MQREIT’s 1Q19 core net profit RM19.4m (-1.0% QoQ, -7.6% YoY) was below both ours and consensus expectations. The decline was driven by lower revenue contribution, but slightly mitigated by lower property operating expenses and other expenses. We reduce our FY19-21 earnings forecasts by -1.7%, -1.6% and -1.8% respectively after factoring in lower interest income. We maintain BUY call with lower TP of RM1.16 (from RM1.17) based on targeted yield of 6.7%. We continue to like MQREIT given its attractive dividend yield of 7.0% (highest among REITs in our universe), stable assets in prime location of KL Sentral with stable occupancy rate.

Below expectations. 1Q19 gross revenue of RM41.4m (-3.0% QoQ, -6.0% YoY) translated into core net profit of RM19.4m (-1.0% QoQ, -7.6% YoY). The results were below both ours and consensus, accounting for 23.2% and 23.3%, respectively. The deviation was due to lower than expected interest income.

Dividend. None as dividend is usually payable semi-annually.

QoQ. Total gross revenue dipped by 3.0% to RM41.4m (from RM44.0m in 4Q18), followed by a decrease in core net profit at RM19.4m. The cutback was caused by poorer revenue contribution by Platinum Sentral, Wisma Technip and QB5. However, this was slightly cushioned by the decrease in property operating expenses (-6.5%) and other expenses (-8.8%).

YoY. Core net profit fell by 7.6% at RM19.4m. The decline was driven by lower revenue contribution; mainly from lower revenue from Platinum Sentral, Wisma Technip and QB5, as well as the loss of revenue after the disposal of QB8 back in April 2018. Nevertheless, the fall was marginally mitigated by the reduction in property operating expense attributed to lower expenses incurred by some properties.

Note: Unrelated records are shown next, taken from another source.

Computed properties of Mg3La2Zn3 (R3m)

The starting structure is a calculated one from the Alexandria database (agm005574906).

r2SCAN: meta-GGA DFT (our DFT code), gave the structure
PBEsol: plane-wave DFT (our DFT code), relaxed for itself
PET-OMAD-S: machine-learned potential, relaxed for itself

Computing times, on virtual CPUs of a shared AMD EPYC server
Method | k-points | One run
r2SCAN (our DFT code) | 8×8×8 | 1.8 min on 1 CPU
r2SCAN (VASP) | 8×8×8 | not given
PBEsol (our DFT code) | 8×8×8 | 46 s on 1 CPU
r2SCAN+SOC (our DFT code) | 8×8×8 | 1.9 min on 2 CPUs
HSE06 (our DFT code) | 8×8×8 | 70 s on 12 CPUs
PET-OMAD-S | n/a | under 1 s on 1 CPU
One run is the wall time to compute the 8-atom cell from scratch, at fixed geometry with those k-points, plus any analysis of its bands, orbitals and charges, which differs between methods.

The density of states is a broadened average over interpolated bands, and can be 20% or more from the value at the Fermi level itself.

The crystal is trigonal (R3m). Its primitive cell in JSON:
{"lattice_angstrom": [[-5.0664, 0.0, 0.0], [-2.5332, 4.3876, 0.0], [2.5332, -1.4625, -8.2703]], "species": ["Mg", "Mg", "Mg", "Zn", "Zn", "Zn", "La", "La"], "fractional": [[0.2418, 0.2418, 0.7253], [0.6184, 0.6184, 0.8552], [0.7469, 0.7469, 0.2408], [0.122, 0.122, 0.3661], [0.3642, 0.3642, 0.0927], [0.8744, 0.8744, 0.6231], [0.0007, 0.0007, 0.0022], [0.4894, 0.4894, 0.4683]]}

At 0 K, PBEsol finds no imaginary vibration at the zone centre.

Property | Method and value
Formation energy (eV/atom) | r2SCAN gives −0.283, PBEsol gives −0.253, PET-OMAD-S gives −0.198
Volume per atom (Å³) | r2SCAN gives 22.98, PBEsol gives 22.23, PET-OMAD-S gives 22.49
Bulk modulus (GPa) | PBEsol gives 53, PET-OMAD-S gives 46
Density of states at E_F (states/eV per atom) | r2SCAN gives 0.44, PBEsol gives 0.49
Shear modulus (GPa) | PBEsol gives 31, PET-OMAD-S gives 16
Debye temperature from elasticity (K) | PBEsol gives 290, PET-OMAD-S gives 213

It has no band gap in r2SCAN. It has none in HSE06 either.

CoInSn (F-43m)

CoInSn was modelled from CuInSn (F-43m) by replacing Cu by Co.

Method
r2SCAN: meta-GGA DFT (VASP), gave the structure
HSE06: hybrid DFT (VASP), relaxed for itself
PBEsol: plane-wave DFT (VASP), relaxed for itself

Computing times, on virtual CPUs of a shared Intel Xeon server
Method | k-points | One run
r2SCAN (VASP) | 10×10×10 | not given
PBEsol (VASP) | 10×10×10 | not given
MS-PBEl (VASP) | 10×10×10 | not given
LAK (VASP) | 10×10×10 | not given
HSE06 (VASP) | 8×8×8 | not given
RPA@r2SCAN (VASP) | n/a | not given
PBEsol+DMFT (w2dynamics) | 18×18×18 | 4.6 min on 8 CPUs
One run is the wall time to compute the 3-atom cell from scratch, at fixed geometry with those k-points, plus any analysis of its bands, orbitals and charges, which differs between methods. HSE06 (VASP) takes its exact exchange from every second k-point along each axis. The RPA's time for a cell covers about twenty starts of its program, on the primitive cell and several k-meshes, which count as one run. DMFT's k-points and times are for primitive cells, which can have fewer atoms, and one run covers its bands and all the iterations of its loop.

The properties listed below are for a state with no moment on Co. HSE06 tends to make a metal's bands too wide and its moments too large, so a GGA is often nearer to measurement. The density of states is a broadened average over interpolated bands, and can be 20% or more from the value at the Fermi level itself.

Structure
The crystal is cubic (F-43m). Its primitive cell in extended XYZ format, in Å:
3
Lattice="0 3.0686 3.0686 3.0686 0 3.0686 3.0686 3.0686 0" pbc="T T T"
Co 0 0 0
In 4.603 4.603 4.603
Sn 1.534 1.534 1.534

Stability
At 0 K, PBEsol finds no imaginary vibration at the zone centre. In r2SCAN it is unstable against its elements. The RPA's numerical error is about 5 meV per atom in a crystal with a clear gap and 15 in one without, or at times three times that, so it doesn't resolve smaller differences. Its formation energies count from magnetic elements whose own energies can be 0.1 to 0.2 eV per atom off. In RPA@r2SCAN (VASP), at the r2SCAN geometry, this crystal's formation energy from the elements is −0.004 eV/atom.

Properties
Property | r2SCAN | HSE06 | PBEsol
Formation energy (eV/atom) | 0.059 | 0.170 | −0.055
Volume per atom (Å³) | 19.26 | 19.01 | 18.92
Bulk modulus (GPa) | 105 | n/a | 107
Density of states at E_F (states/eV per atom) | 0.71 | 0.46 | 0.74
Shear modulus (GPa) | 47 | n/a | 46
Debye temperature from elasticity (K) | 294 | n/a | 290

It has no band gap in r2SCAN, and the states at the Fermi level are mainly Co d. It has none in HSE06 either. Dynamical mean-field theory (PBEsol+DMFT in w2dynamics; U = 7.3 eV and J = 0.88 eV on Co d) describes the paramagnet at 600 K. Such results depend on U and J. The paramagnet is a Fermi liquid. It has a mass enhancement of 1.4 and no large unscreened d moment.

Occupancy and gearing. Occupancy rate fell to 89% (FY18: 93%), relatively stable considering the average occupancy rate in Kuala Lumpur city stood at 78.7% in FY18 (Knight Frank). Average debt to maturity has decreased slightly from 2.47 years to 2.32 years, while average cost of debt was maintained at 4.5%. The gearing level decreased slightly to 37.5% (FY18: 37.7%), comfortably below the 50% limit, with a majority of its total borrowings being charged a fixed interest rate (76%).

Outlook. Despite the lacklustre overall office market, MQREIT’s office space will remain relatively stable and well-guarded by its long weighted average term to expiry with well-spread NLA expiry. Going forward, management will be focusing on cost management as well as tenant retention over reversion growth. Also, with the expectations of a challenging office market, some properties will be scheduled for enhancement works; namely; Wisma Technip (washrooms and external façade), Quill Building 5 – IBM (air conditioning system), Platinum Sentral (several common area facilities upgrades) and Menara Shell (lift systems).

Forecast. We reduce our FY19-21 earnings forecasts by -1.7%, -1.6% and -1.8% respectively after factoring in lower interest income

Maintain BUY, TP: RM1.16. We maintain BUY with lower TP of RM1.16 (from RM1.17) based on targeted yield of 6.7%. To note, our valuation model is based on the targeted yield of 2-year historical average yield spread between dividend yield and 10-year MGS yield.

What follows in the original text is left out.